Maggie attends the same summer camp that her mother did and her grandmother did. Camp Bellflower for Girls is one of the oldest camps in the South, and nothing has changed there since it was founded in 1922. Maggie spends her summer with friends she made there previous years. She hates the tether she has to wear to keep herself from sleepwalking at night and she’s really into the Backstreet Boys. Maggie lies the rifle range and finds herself getting better at shooting at least when she can stop herself from thinking too much. That gets a lot harder when she notices Erin, a counselor in the younger girls’ camp. Maggie struggles with her feelings for Erin and though she tries to disguise what she is feeling, other girls at camp notice. Some are supportive while others think that it is very wrong. As Maggie’s summer plays out, she finds ways to deal with the pressure of the rifle range, an angry rival, and also to explore her sexuality.
Thrash’s memoir is told with a broad humor about Christian summer camp and how it feels to be a girl different from most of the others there. At the same time, the humor is never pointed and the girls around Maggie are supportive most of the time and in their own ways. Some want to protect Maggie from her crush, others want to just tease. Yet there is no hate here, which is very refreshing. Thrash also does a nice job of allowing a crush to play out, naturally and tantalizingly.
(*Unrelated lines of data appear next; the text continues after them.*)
At the r²SCAN level, CaAuInGa (Cmc2<sub>1</sub>) shows a shear modulus of 38.4 GPa, a Young's modulus of 97.0 GPa, a Poisson ratio of 0.26, a density of 8.10 g/cm³, a hydrostatic bulk modulus of 67.0 GPa and a universal anisotropy index of 0.43.
At the r²SCAN level, Zr3CBi (Cmcm) shows an elastic constant (C44) of 72.5 GPa, an elastic constant (C55) of 90.3 GPa and an elastic constant (C66) of 95.2 GPa.
According to r²SCAN, ScNiSi<sub>2</sub> (Cmcm) (remark: metallic, and in good metals electrons carry most of the heat) has a bulk over shear modulus of 2.17, a longitudinal sound speed of 7.12 km/s, a transverse sound speed of 3.81 km/s, a mean sound speed of 4.25 km/s, a Debye temperature of 517 K and a minimum lattice thermal conductivity of 1.4 W/(m K).
According to HSE, Sc<sub>6</sub>AsO<sub>12</sub> (R-3) has a calculated band gap of 0.0 eV.
According to r²SCAN, V4AsPN2 (P-6m2) has a volume of 12 Å³ per atom.
According to r²SCAN, Y2Rh (Pnma) has a states at the Fermi level of 0.93 per eV per atom.
At the r²SCAN level, Sc<sub>2</sub>ZrFe (Cmcm) shows a resistivity times mean free path along worst axis of 52.3 ×10⁻¹⁶ Ω m².
According to r²SCAN, Cm2Tc2O7 (Fd-3m) has a volume of 13 Å³ per atom.
According to r²SCAN, MnZnAl2 (I4/mmm) has a calculated band gap of 0.0 eV.
At the r²SCAN level, CaFe<sub>2</sub>Al<sub>10</sub> (Cmcm) shows a magnetisation of 0.10 T and a spin polarisation at Fermi level of -7 %.
At the r²SCAN level, Zr<sub>2</sub>ZnGe<sub>2</sub> (C2/m) shows an interband ε2 (3 eV) of 16 and an interband ε2 (5 eV) of 13.
At the r2SCAN+rVV10 level, YSn<sub>3</sub>Se<sub>6</sub> (P2<sub>1</sub>/m) shows a formation energy of -0.8 eV per atom.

Calculated properties

Within PET-OMAD-S (machine-learned potential), AgCu (Pmma) is found to have a bulk modulus of 133 GPa.
Within LDA, Ge3C (P-3m1) is found to have a bulk modulus of 103 GPa.
Ba3MgO (Pm-3m) was studied in AM05, where its bulk modulus equals 33 GPa.
Cd3Zn3Te5Se (Cm) was studied in rVV10, where its bulk modulus equals 33 GPa.
Within PBEsol, Cd4SO3 (Cm) (remark: doubtful) is found to have a bulk modulus of 47 GPa.
BaSr2SnC (P4/mmm) was studied in MACE-MPA-0 (machine-learned potential) (remark: doubtful: it relaxed to a cell whose proportions differ from the given one's by over 8%), where its bulk modulus equals 25 GPa.
Within PBEsol, Ca2Ag3 (P-3m1) is found to have a bulk modulus of 34 GPa.
BeAg2GeSe4 (I-42m) was studied in PET-OMat-S (machine-learned potential), where its bulk modulus equals 53 GPa.
Within MACE-MPA-0 (machine-learned potential), ordered Sc2In0.5Al0.5 (P-6m2) is found to have a bulk modulus of 68 GPa.
MgPb2SnSe4 (C2/m) was studied in PBEsol, where its bulk modulus equals 55 GPa.
CaLiLuIn (F-43m) was studied in SevenNet-l3i5 (machine-learned potential), where its bulk modulus equals 39 GPa.
Within MACE-MPA-0+D3(BJ) (machine-learned potential), K5AuBi2 (R-3m) is found to have a bulk modulus of 19 GPa.
Within PBEsol, Ca2LaGaN (P4/mmm) is found to have a bulk modulus of 60 GPa.
Within PBEsol, CaPdTe (F-43m) is found to have a bulk modulus of 71 GPa.
Ti2AgCu (P4mm) was studied in HSE06, where its bulk modulus equals 132 GPa.
Within PBEsol, AgIn4AlSe8 (P-42m) is found to have a bulk modulus of 30 GPa.
ZrPtSi2 (R-3m) was studied in PET-OMat-S (machine-learned potential), where its bulk modulus equals 144 GPa.
Within PBEsol, V2In (I4/mmm) is found to have a bulk modulus of 147 GPa.
InScAlN3 (C2/m) was studied in PBEsol, where its bulk modulus equals 208 GPa.
ZnSbO2I (P21/m) was studied in PBEsol, where its bulk modulus equals 41 GPa.
Within PET-OMat-S (machine-learned potential), Al3Ga2NPAs3 (Cm) is found to have a bulk modulus of 76 GPa.
SrTlB2O6 (R-3) was studied in PBEsol, where its bulk modulus equals 90 GPa.
Ba2Rh4Ge2AsP (Amm2) was studied in PET-OMAD-S (machine-learned potential), where its bulk modulus equals 76 GPa.
Within HSE06, Y3NbO7 (Cmcm) is found to have a bulk modulus of 150 GPa.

{"compound": "CsBaUZrO₆", "space_group": "P4̄2₁m", "method": "HSE06 hybrid DFT", "calculated lowest direct bandgap [eV]": 3.76}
Computed values

r2SCAN with HSE06 band edges predicts that calcium replacing tin in inverse spinel Zn2SnO4 [No. 91] (dopant-favourable growth limit, (Δμ_Ca, Δμ_Sn) = (-5.77, -3.41) eV with respect to the elements) (remark: not checked against measurements) has a charge-state -1 formation energy (EF at the VB maximum) of 5.19 eV, a charge-state -2 formation energy (EF at the VB maximum) of 6.86 eV and a formation energy ΔEf with the Fermi level at the center of the bandgap of 3.55 eV.
RPBE//r2SCAN+rVV10 gives the etch step (*O)HfF3 + HF(g) + H2O(g) → *OH + HfF4(g) + H2O(g) (HF breaking the last Hf-O back bond, with H2O as the proton's relay; once the site has reacted with 2 HF; Hf in place of the reacting Si atom; the site also has a dative bond to *OH) on α-cristobalite SiO2(101) with 4.9 single silanols per nm² (1.63 nm² cell) (remark: r2SCAN+rVV10 missed its lab check on barriers; a barrierless path may exist; a higher saddle may lie on the way; the reference surface relaxed to a lower form; the saddle covers only a later part of the step; the saddle covers only part of the step) a reverse activation energy from an intermediate of 0.74 eV.
PBEsol on HSE06 geometries gives fluorine replacing oxygen adjacent to a gallium monovacancy in monoclinic Ga2O3 (charge +1, spin 3/2, on the Ga site with 4 O at a mean 1.84 Å and the O site with 3 Ga at a mean 1.91 Å, about Cs symmetry, nucleus: F with 2 Ga at 1.96 Å, part of the defect, 3.06 Å from the atom with the most spin) (remark: the ground state is unsure) a net spin within the atom's Voronoi cell of 0.003 electrons.
rev-vdW-DF2 gives Pt(MeCp)(CH2)(CH3)2 adsorbed on Si-terminated PtSi(011) (axes b < a < c) a q_ads (Bader) of -1.80 e, a work function change upon adsorption at one adsorbate per 1.58 nm² of -0.64 eV and a highest-frequency harmonic mode of the adsorbate of 3085 cm⁻¹.
RPBE+D4 gives interstitial N at the coincidence interface of Si-terminated CoSi2(111) with two sheets of graphene (interfacial area of 1.10 nm² per solute, 3:7 surface-cell matching, rotated 10.9°, strains of 0.1% and 0.1% applied to the graphene) (remark: the same calculation in r2SCAN missed its lab check; an idealized interface, with no sites tried inside the graphene) a Rice–Wang ΔW_sep per solute atom (solute on the graphene fracture surface, < 0 if embrittling) of 3.98 eV.
DFT-PBEsol gives a single Cu adatom on Sb-substituted W(110) (Sb in 1/4 of the top layer) (remark: the same calculation in r2SCAN+rVV10 missed its lab check on metal adatoms; the added element's arrangement is assumed) an energy change on adsorbing an isolated atom on the surface (negative if bound) of -3.437 eV.
DFT (r2SCAN) gives lithium replacing zinc adjacent to an oxygen monovacancy in indium gallium zinc oxide InGaZnO4 [No. 10] (cation-ordered structure, O site coordinated by 3 In + 1 Zn (mean distance 2.12 Å), total magnetic moment 1 μB for q = 0 and 0 μB for q = -1) (remark: one charge is never the lowest (negative U); one charge would lose its carrier to a band; such energies were too low in their lab check) a vertical optical ionization energy, electron to the conduction band, initial charge state -1 of 0.75 eV and a vertical transition energy for radiative hole capture, initial charge state -1 of 1.04 eV.
rev-vdW-DF2 gives Al(CH2CHCH2)(C2H5)2 on the Al/Co-terminated (110) surface of CoAl (remark: a bond is so stretched that an adsorbate may be little more than its pieces) a nearest-neighbour Al_ads–Co_surf distance of 2.39 Å, a shortest bond between an Al atom of the adsorbate and an Al atom of the surface of 2.94 Å, a nearest-neighbour C_ads–Co_surf distance of 2.06 Å, an aluminum–carbon bond length in the adsorbate of 2.02 Å and a length of the longest C-C bond within the adsorbed species of 1.53 Å.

dilithium peroxide in No. 58 by r2SCAN => volume 8.9 Å³/atom [experiment: Li2O2 (P63/mmc): volume 8.47 Å³/atom (diffraction)]
Mo2Sb3O9(BO3) in P1, gap: G0W0, wavelength: 589, thickness: 500 by r2SCAN with independent particles and G0W0's gap => spread of the onset of absorption between polarisations 0.26 eV, absorption coefficient at 589 nm 0.00 per μm, limiting solar efficiency of a film 500 nm thick 0.0 %, electronic permittivity by independent particles 4.20, Abbe number 23.5
Pb$_{2}$Bi$_{2}$Se$_{5}$ in No. 164 by r2SCAN+rVV10 => field gradient Vzz at Bi 0.49 10²¹ V/m², asymmetry η of the gradient at Bi 0.00, quadrupole coupling of ²⁰⁹Bi 5.03 MHz
Sr$_{3}$Sn$_{2}$O$_{3}$Te$_{3}$ in No. 160 by r2SCAN => calculated band gap 1.45 eV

Computed values

We ran BEEF-vdW on VCrFe4 (F-43m) (remark: doubtful) and found that its electronic density of states near the Fermi level (within about 0.2 eV) is 1.116 states/eV per atom, its spin polarization ratio near the Fermi energy is -1.14 % and its largest local magnetic moment (spin contribution) is 2.178 Bohr magnetons.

DFT results

(1 1 0) gallium monoarsenide surface, d_slab = 18.1 Å
functional: GGA-PBEsol
calculated band gap E_g: 0.80 eV
experimental value: bulk GaAs (sphalerite, F-43m): band gap 1.43 eV (at Γ)

(0 1 0) Hf₄CN surface in Cmmm, d_slab = 15.1 Å
functional: GGA-PBE
N(E) within ~0.2 eV of E_F: 0.600 states/eV per atom

FeBi₂ScO₆ in R3
functional: r2SCAN meta-GGA
remark: not the ground state
formation energy from the elements: -1.99 eV atom⁻¹

(1 1 0) chalcopyrite copper aluminium ditelluride surface, d_slab = 6.5 Å
functional: PBEsol+D3
EA: 4.88 eV

(101̄1) Ni3Sn-type Mg₀.₇₅Cd₀.₂₅ surface, d_slab = 7.4 Å
functional: DFT-LDA
surface energy: 0.83 J m⁻²

AlCuTi₂ in Pmmm, neutral Al-on-Cu antisite defect, relative to the pure elements, supercell of 32 atoms
functional: r2SCAN meta-GGA
remark: doubtful: it includes the strain energy of another functional's geometry
ΔE_f: -0.67 eV

(0 1 0) ScCu surface in Cmcm, d_slab = 14.8 Å
functional: GGA-PBE
calculated band gap E_g: 0.00 eV
experimental value: bulk ScCu (CsCl type, Pm-3m): band gap 0 eV (a metal, no gap)

Sn3SSe5, neutral Sn vacancy (next to 6 Se) in a sheet, 27-atom cell, from the pure elements
functional: PET-OMat-S (machine-learned potential)
ΔE_f: 3.72 eV

InGaAlN3 in P21, (100) surface, 9.8 Å film
functional: GGA-PBEsol
EA: 4.11 eV

(1 0 0) CuNiCo surface in Imm2, d_slab = 4.9 Å
functional: GGA-PBEsol
surface energy: 2.48 J m⁻²

LaSr₃Si₈ in C222
functional: MACE-MPA-0 (machine-learned potential)
shear modulus (VRH average): 32.90 GPa
Hill Young's modulus E_H: 84.17 GPa
Γ-point frequency of the computational cell's topmost phonon branch: 375.2 1/cm
SrSi₂–LaSi₂ mixing energy (I41/amd endmembers as reference): 11.59 meV/atom

(0 0 1) rutile tungsten(IV) oxide surface, d_slab = 5.4 Å
functional: GGA-PBEsol
N(E) within ~0.2 eV of E_F: 0.186 states/eV per atom

ordered Sc₁.₅In₁.₅YN₄ in Pm
functional: GGA-PBEsol
Sc₃YN₄–In₃YN₄ mixing energy (P21/m endmembers as reference): 42.40 meV/atom

(1 1 0) chalcopyrite zinc tin antimonide surface, d_slab = 8.8 Å
functional: AM05
surface energy: 0.52 J m⁻²

(1 0 0) orthorhombic perovskite calcium ruthenium trioxide surface, d_slab = 5.5 Å
functional: GGA-PBEsol
remark: doubtful
surface energy: 1.29 J m⁻²

MoTa3O8 in Cm
functional: GGA-PBE
total magnetic moment per atom: 0.18 μB/atom

Ni₂SbTe₂ in P6₃/mmc, neutral H in an interstitial position, relative to the pure elements, supercell of 30 atoms
functional: rev-vdW-DF2
ΔE_f: 0.81 eV

ordered AlP₀.₅As₀.₅ in Cm, Cd-for-Al substitution (site 5 of 6), doped with 8.33% cadmium
functional: r2SCAN meta-GGA
cell parameter a: 17.48 angstrom
b-axis lattice constant: 3.914 angstrom
c-axis length: 7.927 angstrom
average of the 4 shortest interatomic distances from the doping site: 2.578 angstrom
relative change in mean atomic volume: 1.609 %

ZnHgCdS₃ in P3m1
functional: GGA-PBE
remark: without LO-TO splitting
highest Γ-point phonon frequency: 306 1/cm

(1 0 0) monoclinic AlGaO₃ surface, d_slab = 17.5 Å
functional: HSE06@PBE
ionization potential (IP): 8.18 eV

indium monoarsenide in P3m1, +2% biaxial strain in the (0001) plane
functional: GGA-PBEsol
calculated gap between the highest occupied and lowest unoccupied levels: 0.035 eV

(112̄0) In₃PAsSb surface in P3m1, d_slab = 8.7 Å
functional: HSEsol
ionization potential (IP): 5.31 eV

(1 0 0) ordered PbSe₀.₆Te₀.₄ surface in C2/m, d_slab = 6.4 Å
functional: DFT-LDA
EA: 4.13 eV

Al₄NiPt₂Co in Amm2, neutral Co vacancy, biaxial ε_∥ = +1.5%, (001) plane in the ordered lattice's basis, cell size 32 atoms
functional: GGA-PBEsol
average outward breathing displacement of the defect's nearest neighbours: -0.002 angstrom
maximum host-atom displacement: 0.052 angstrom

{"formula": "nitrogen diffusion via the O–Si⁴⁺–O path around site 31 (∠Si–O–Si = 157° and 141°) in Si(001)/SiO2 interface model B", "xc": "PET-MAD (a learned potential)", "energy after the jump minus energy before [eV]": 0.658, "migration barrier [eV]": 2.13}
{"formula": "Te hopping along Si³⁺-O-Si³⁺ at a Si(110)/SiO2 interface, model C (across 24: Si-O-Si 141°) at -0.1% strain", "xc": "PET-MAD (a learned potential)", "energy after the jump minus energy before [eV]": 0.256, "migration barrier [eV]": 0.419}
Simulation summary

## aluminum nitride (112̄0)/rhodium (111) interface
r2SCAN+rVV10 with HSE06 band edges results
electron barrier height: 3.19 eV

## corundum-type gallium oxide (0001)/indium (101) interface
r2SCAN+rVV10 with HSE06 band edges results
electron barrier height: 1.47 eV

Cl on strained Si(111) (ε = +1%)
functional: VASP (PBE)
grafting energy E$_{graft}$: -0.573 eV per site
ionisation potential I$_p$: 5.67 eV
electron affinity χ: 5.16 eV

Pd6Tl2B [I4/mmm], no spin
functional: DFT-r2SCAN
volume: 16 Å³/atom

trigonal RbLuW$_2$O$_8$ [#164]
functional: DFT-r2SCAN
crystallographic density D$_x$: 5.37 g/cm^3
energy relative to competing phases: 38 meV atom⁻¹
energy of cohesion: 6.36 eV atom⁻¹

Cs2CaI4 [I4/mmm]
functional: r2SCAN+rVV10
ΔE$_f$: -1.8 eV atom⁻¹

palmierite-type strontium orthovanadate
functional: r2SCAN+rVV10
volume: 14 Å³/atom
expt.: volume = 14.10 Å³/atom (diffraction)

cubic RuBe$_2$Si [#216]
functional: DFT-r2SCAN
magnetic moment: 0.0 Bohr magnetons per atom

Be [P63/mmc], (0001) surface
functional: DFT-r2SCAN
surface energy σ: 1.8 J m-2
expt.: Be (hcp, P63/mmc): mean surface energy = 1 J/m²

Pt2In3 [P-3m1], (11-20) surface
functional: DFT-PBE
surface energy σ: 0.8 J m-2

Their feelings for one another are clear even as they themselves feel confused by them. The result is a book about the confusion of being a teen, the tensions of both friendships and attractions with the added dimension of being a lesbian. It is a beautifully done memoir.
Thrash’s book is in full color, but the advanced copy I received is in black and white only. Even with that limited color palette, the illustrations are clear and clever. The characters are unique on the page, which is not easy to do with a camp full of teen girls. Each has a distinguishing feature and it all works so that heroine, her crush, her rival, her friend and others are easily recognized. Throughout the entire book, a river of humor carries through and that same humor is evident in the illustrations. This is a book that could have been heavy and still is emotionally charged. The humor helps that be bearable and makes the book a great read.
A strong and important graphic memoir, this book belongs in every public library graphic novel collection for teens who will enjoy meeting such a strong protagonist. Appropriate for ages 12-14.
Reviewed from ARC received from Candlewick Press.